I’ve had to embrace where I am right now in my life, in between homes due to a relationship break up, and accept that my art practice may be inconsistent, sporadic and lacking direction. As I wrote those last few words I realised it’s reflecting my life as well as my art, although, as time goes by I am slowly getting clearer about what I want and where I want to head next in my life.

In the meantime, I’m taking my little homemade sketchbooks on my walks while I explore the landscape around where I have temporarily landed. Quick captures of moments of beauty. Snapshots of what delights me. All of it grounds me in the aftermath of upheaval.
Using materials that are easy to work with and clean up, I have a bit of space on a table and I’m conscious of using a scale that doesn’t take up much room, and ensuring the materials are quick drying. I did get into a groove of painting with my oils again only to pack them up as I had to move around ‘homes’ for a month.
It felt so good to be working with colour after my foray into monochromatic work (which I still really love to do), and my plan is to retrieve the oils from my storage unit once again, and work with them despite the current limitations.

I also discovered another way to continue working on my art through Lynxhead in Dunbar. Recommended by one of my artist friends last year, I was finally able to book onto a drypoint etching workshop, taught by the lovely Ruth back in April, and then found out I would have six months’ free membership from having attended the workshop. Meaning I could book sessions to use the facilities!
While drypoint etching is still very new to me, it’s been really fun to get into something I know nothing about and have a go. It has helped me to be mindful and focused as nothing is automatic yet. I can’t think of anything except what I’m doing. And that’s refreshing.

Using recent sketches from my wee sketchbooks – those snapshots from my walks – I am playing with creating prints that speak to me. I’m immersing myself in experimenting with no end in mind. Just seeing where it goes, what works, what doesn’t, and then figuring out where I might want to go next.
Perhaps this is what I am doing in my own life, too?
In the workshop, Ruth supplied me with three different ‘plates’ to experiment with: cardboard, perspex, and zinc. I had access to all the tools and used my sketches as inspiration. Of course I forgot to do the mirror image for one of them, but it didn’t matter, I still liked it.

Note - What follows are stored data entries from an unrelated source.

First-principles data

crystal & system & theory & remark & result \\
\hline
N in place of Si at the interface of NiSi(212) on Si(001) & 1.69×10¹⁴ per cm² & r²SCAN & another sort of site lies lower; the contact is strongly strained; the reference site may not be converged; an idealized interface; this method failed its lab check & segregation energy (from the interior of Si) -1.34 eV; segregation energy (from the interior of NiSi) -2.90 eV; partition energy (inside NiSi less inside Si) 1.57 eV \\
HoRh(111) (Pm-3m)/B6O(0001) (R-3m) junction & - & r2SCAN+rVV10 & this method failed a lab check: work of separation & work of separation 3.95 J/m² \\
gallium replacing silicon at the interface between TiSi(010) and Si(110) & 1.59×10¹⁴ atoms/cm² & r²SCAN & the contact is strongly strained; the reference site may not be converged; an idealized interface; this method failed its lab check & segregation energy (from the interior of Si) -1.21 eV; segregation energy (from the interior of TiSi) -1.09 eV; partition energy (inside TiSi less inside Si) -0.12 eV \\
Mo2GaC(0001) (P63/mmc)/Hf3Ge(110) (P42/n) junction & - & r2SCAN+rVV10 & - & work of separation 5.08 J/m²; shortest distance across 2.71 Å; contact potential 0.78 eV \\
interface between Ag and InAs(001) & - & r2SCAN with HSE06 band edges & this method failed a lab check: a barrier's change between two contacts on one III–V crystal; this method failed a lab check: a barrier's change between two nitrides or other such compounds on Si or Ge & electron barrier -0.36 eV; hole barrier 0.61 eV \\
interface between Sc and CdZnTe2(110) & - & r2SCAN with HSE06 band edges & this method failed a lab check: a barrier's change between two contacts on one III–V crystal; this method failed a lab check: a barrier's change between two nitrides or other such compounds on Si or Ge & electron barrier 0.22 eV; hole barrier 1.26 eV \\
B13C2(01-12) (R-3m) deposited on GaN(11-20) (P63mc) & - & r2SCAN+rVV10 with HSE06 band edges & this method failed a lab check: a barrier's change between two metals on one substrate & electron barrier 1.16 eV; hole barrier 2.04 eV \\
SnTi/amorphous HfO2 stack & - & r2SCAN with HSE06 band edges & a learned potential made the glass; doubtful & hole barrier 4.10 eV \\
Mo(110) bonded to Nb-terminated NbB2(0001) (aluminium diboride structure) & - & r2SCAN+rVV10 & - & spacing 2.40 Å \\
Zn3Mo2O9(10-2) (P21/m)/Zr3GeO8(001) (I-42m) junction & - & r2SCAN+rVV10 & - & work of separation 1.02 J/m²; shortest distance across 2.00 Å; interface dipole 0.20 eV \\
MgMoN2(0001) (P63/mmc)/Ca2SnO4(010) (Pbam) junction & - & r2SCAN+rVV10 & - & work of separation 2.54 J/m²; shortest distance across 1.97 Å; interface dipole 0.72 eV \\
P63mc GaN(10-10) on C2/m As2Te3(100) & - & r2SCAN+rVV10 with HSE06 band edges & - & valence offset (film less substrate) -0.88 eV; conduction offset (film less substrate) 1.66 eV \\
PtSSe on WSeS & - & r2SCAN+rVV10 with HSE06 band edges & - & electron barrier from the lower sheet into the upper 0.088 eV \\
bilayer NbFeTe3 & - & r2SCAN+rVV10 & this method failed a lab check: work of separation & work of separation 0.338 J/m² \\
interface between HfIr3 and diamond(001) & - & r2SCAN with HSE06 band edges & this method failed its lab check & electron barrier 4.35 eV; hole barrier 0.95 eV \\
ZrN on SiGe(110) & - & r²SCAN & - & interface energy 1.65 J/m² \\
In(101) bonded to LaOCl(001) (matlockite structure) & - & r2SCAN+rVV10 with HSE06 band edges & - & electron barrier 1.39 eV \\
interface between YSb and Si(110) & - & r²SCAN & - & interface energy 1.02 J/m² \\
largely disordered Be3Mg/amorphous Al2O3 stack, interfacial oxygen 7 nm⁻² & - & r2SCAN with HSE06 band edges & a learned potential made the glass; doubtful & hole barrier 5.143 eV \\
CdGeAs2(110) (I-42d)/MoS2(0001) (P63/mmc) junction & - & r2SCAN+rVV10 & - & work of separation 0.26 J/m²; shortest distance across 3.18 Å; interface dipole -0.13 eV \\
NiB(010) (Cmcm) deposited on AlNbO4(001) (C2/m) & - & r2SCAN+rVV10 with HSE06 band edges & this method failed a lab check: a barrier's change between two metals on one substrate & electron barrier 1.04 eV; hole barrier 4.07 eV \\
AgMg(110) bonded to OsB2(110) (ruthenium diboride structure) & - & r2SCAN+rVV10 & - & work of separation 2.69 J/m²; work of adhesion (at most twice the metal's surface energy) 2.18 J/m²; contact angle 0 degrees; spacing 1.94 Å \\
interface between EuSi2 and diamond(111) & - & r²SCAN & - & interface energy 3.21 J/m² \\
largely disordered NbTl/amorphous ZrO2 stack, interfacial oxygen 4.5 nm⁻² & - & r²SCAN & a learned potential made the glass; this method failed its lab check & effective work function 4.082 eV \\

I was surprised to find out you can use cardboard to etch into. It needs a gloss medium over the top when you’re done and then it’s a plate for inking up and printing with. Incredible! So I’ve been upcycling the cardboard from boxes of tea and cereal bars.
I’ve gone back for two sessions already and both times I used the ultramarine ink instead of black and I loved the colour and the feeling it evoked within me. It reminded me of Delfts Blauw (Delft Blue, Dutch ceramics), and gave me a feeling of home. If you didn’t know, I was born and brought up in The Netherlands, not far from Delft.

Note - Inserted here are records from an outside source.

{"formula": "FeAs2O6", "sg": "C2/m", "xc": "r2SCAN+U", "constant-volume specific heat capacity at 298 K [kJ/(kg K)]": 0.510}
{"formula": "Al4BaO7", "sg": "Pnma", "case": "n-type conduction", "xc": "HSE06 + spin-orbit coupling", "S (900 K, doping 1e+18 cm⁻³) [μV/K]": -524, "S (900 K, doping 1e+19 cm⁻³) [μV/K]": -328, "S (900 K, doping 1e+20 cm⁻³) [μV/K]": -149}
{"formula": "GaNiNd3S7", "sg": "P6_3", "case": "calculated at 300 K", "xc": "r²SCAN", "κ_ph ∥ a [W/(m·K)]": 1.3, "b-axis lattice thermal conductivity [W/(m·K)]": 1.3, "κ_L along c [W/(m·K)]": 2.4}
{"formula": "AlInBa2Se5", "sg": "Cmc2_1", "xc": "r2SCAN+rVV10", "highest phonon frequency ω_max [1/cm]": 407, "ω_LO,max at Γ [1/cm]": 407, "average phonon wavenumber [1/cm]": 136, "first-moment Debye temperature [K]": 261, "maximum phonon gap [1/cm]": 77, "vibrational energy at 0 K [meV/atom]": 25.3}
{"formula": "sodium persulfate", "sg": "P-1", "xc": "r²SCAN", "average on-site IFC (Na) [N/m]": 43, "average on-site IFC (S) [N/m]": 1271, "average on-site IFC (O) [N/m]": 376}
{"formula": "LaCaAsSe", "sg": "R3m", "case": "calculated at 600 K", "xc": "r2SCAN+rVV10", "median mean free path of heat carriers [nm]": 17, "thermal-conductivity-weighted median phonon group velocity [km s⁻¹]": 2.0, "median lifetime of heat-carrying phonons [ps]": 8.3}
{"formula": "NaInW2O8", "sg": "P2/c", "case": "at 300 K", "xc": "r²SCAN", "lattice thermal conductivity [W/(m·K)]": 3.3, "κ_lat without phonon-isotope scattering [W/(m·K)]": 3.3, "κ_L at 100 nm grain size [W/(m·K)]": 2.6, "lattice heat diffusivity [mm²/s]": 1.3, "isochoric heat capacity Cv [MJ/(m³ K)]": 2.51, "mode-heat-capacity-weighted average anharmonic linewidth as a percentage of frequency": 1.9}
{"formula": "3R-copper gallium oxide", "xc": "r²SCAN", "compressive thermal stress along a per unit temperature rise in a fixed cell at 300 K [MPa/K]": 3.4, "compressive thermal stress along b per unit temperature rise in a fixed cell at 300 K [MPa/K]": 3.4, "temperature derivative of thermal pressure in the c direction at 300 K [MPa/K]": 3.2}
{"formula": "La3AsS6", "sg": "Cmc2_1", "xc": "r2SCAN+rVV10 and r2SCAN", "α_e": 2.14, "electron-polaron binding energy E_b [meV]": 76, "electron polaron mass [m0]": 2.2, "hole Fröhlich coupling constant": 2.05, "hole-polaron binding energy E_b [meV]": 73, "h⁺ polaron eff. mass [m0]": 1.9}
{"formula": "CaTa4O11", "sg": "P6322", "xc": "r²SCAN", "remark": "signs depend on the cell's orientation", "piezoelectric constant d14 [pC/N]": -3.0}
{"formula": "YAuSnS3", "sg": "Pnma", "xc": "r²SCAN", "Y phonon band center [1/cm]": 139, "Au phonon band center [1/cm]": 71, "Sn phonon band center [1/cm]": 90, "S phonon band center [1/cm]": 237}
{"formula": "Ti3PbO7", "sg": "P2_1/m", "case": "p-type transport", "xc": "r2SCAN + spin-orbit coupling", "S (600 K, doping 1e+18 cm⁻³) [μV/K]": 705, "S (600 K, doping 1e+19 cm⁻³) [μV/K]": 507, "S (600 K, doping 1e+20 cm⁻³) [μV/K]": 309, "S (600 K, doping 1e+21 cm⁻³) [μV/K]": 115}
{"formula": "Cs2CdV2O6Cl2", "sg": "Cm", "xc": "r²SCAN", "n for E ∥ (θ = 4° from z, φ = 180° from x)": 1.729, "refractive index for light polarized along the b axis": 1.808, "n for E ∥ (θ = 86° from z, φ = 0° from x)": 1.817}
{"formula": "molybdenum triiodide", "sg": "P6_3/mcm", "xc": "r2SCAN+U+rVV10", "single-axis rms displacement u_rms (Mo, 298 K) [Å]": 0.135, "single-axis rms displacement u_rms (I, 298 K) [Å]": 0.157}
{"formula": "SnAl2MgO6", "sg": "R3", "xc": "r²SCAN", "maximum longitudinal piezoelectric stress coefficient [C/m²]": 1.44, "longitudinal piezoelectric d constant maximised over direction [pC/N]": 4.3, "highest piezoelectric d constant for shear deformation [pC/N]": 4.6, "magnitude of the hydrostatic piezoelectric coefficient d_h [pC/N]": 4.1, "largest longitudinal piezoelectric voltage constant [mV m/N]": 37.4, "maximum k_t² [%]": 5.3}
{"formula": "Cr3B7O13I boracite", "case": "calculated at 600 K", "xc": "r2SCAN+U", "frequency at which the normalised accumulated lattice thermal conductivity for 100 nm crystallites reaches 50% [1/cm]": 79, "frequency at which the normalised accumulated lattice thermal conductivity for 100 nm crystallites reaches 90% [1/cm]": 722}
{"formula": "Sr2YCu2FeO7", "sg": "Ima2", "xc": "r2SCAN+U and HSE06", "static dielectric constant": 14.6}
{"formula": "Re4Si7", "sg": "Cm", "xc": "r2SCAN + spin-orbit coupling", "remark": "The undoped crystal's own electrons and holes change the coefficient by 10 μV/K or more up to 10¹⁹ per cm³ at 300 K, up to 10²⁰ at 600 K and up to 10²⁰ at 900 K, and the second set's often at heavier doping and lower temperature too. Those values, of which some even have their sign reversed, hang on the overlap, and on giving electrons and holes the same relaxation time. HSE06 gives these bands a gap of 0.25 eV", "carrier concentration n = p in the undoped material at 300 K [cm^-3]": 2e+19, "carrier concentration n = p in the undoped material at 600 K [cm^-3]": 5.5e+19, "carrier concentration n = p in the undoped material at 900 K [cm^-3]": 1.1e+20}
{"formula": "HgAg2SiTeS3", "sg": "Cm", "case": "n-type conduction", "xc": "r2SCAN + spin-orbit coupling", "remark": "The undoped crystal's own electrons and holes change the coefficient by 10 μV/K or more up to 10¹⁸ per cm³ at 600 K and up to 10¹⁹ at 900 K, and the second set's often at heavier doping and lower temperature too. Those values hang on the gap, and on giving electrons and holes the same relaxation time. r2SCAN usually makes a gap too narrow. HSE06 gives these bands a gap of 1.09 eV", "S (900 K, doping 1e+18 cm⁻³) [μV/K]": -246, "S (900 K, doping 1e+19 cm⁻³) [μV/K]": -265, "S (900 K, doping 1e+20 cm⁻³) [μV/K]": -144}
{"formula": "stibioclaudetite (SbAsO3)", "sg": "P2_1/c", "xc": "r2SCAN and r2SCAN+rVV10", "static dielectric constant": 9.4}
{"formula": "Sc5TeSe4", "sg": "Immm", "xc": "r²SCAN", "Δa/a (%) per 1% ΔV/V": 0.33, "Δb/b (%) per 1% ΔV/V": 0.35, "Δc/c_0 in percent at a ΔV/V_0 of 1%": 0.32}
{"formula": "SbS2", "sg": "C2/m", "case": "holes", "xc": "r2SCAN + spin-orbit coupling", "maximum PF/τ at 300 K [×10¹⁰ W/(m K² s)]": 16, "maximum PF/τ at 600 K [×10¹⁰ W/(m K² s)]": 40, "maximum PF/τ at 900 K [×10¹⁰ W/(m K² s)]": 61}
{"formula": "SnGaBaH", "sg": "P3m1", "xc": "HSE06", "electronic dielectric constant": 14.5, "refractive index": 3.81, "birefringence magnitude": 0.926, "below-bandgap Fresnel reflectance": 0.341, "electronic contribution to the polarizability [Å³ per formula unit]": 19.0}
{"formula": "LiBaBS3", "sg": "P21/c", "case": "at 300 K", "xc": "r²SCAN", "κ_ph ∥ a [W/(m·K)]": 0.71, "b-axis lattice thermal conductivity [W/(m·K)]": 0.80, "κ_L along c [W/(m·K)]": 0.77}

Over the month I had to move around (while I was still working full time) I used my little sketchbooks to capture the landscape around wherever I was staying. From Abbey St Bathans to the Trossachs to Pease Bay, I chose a variety of landscapes that spoke to my heart, and was lucky enough to find accommodation in those places. I also chose to embrace the spirit of adventure, and even though I felt exhausted, it was uplifting to consider my situation in that way. I could’ve easily slipped into a “poor me” mindset (and before I consciously chose to think differently I was heading that way) but I really didn’t want to go there.
Now that I am a bit more settled for the time being, I’ll continue taking my little sketchbooks on my walks, play with the printing press and progress with my oils…and see what I discover in the process.
Only by doing and experimenting will I find out.
How do you continue to create in an unsettled time? What helps you to keep going? I’d love to hear.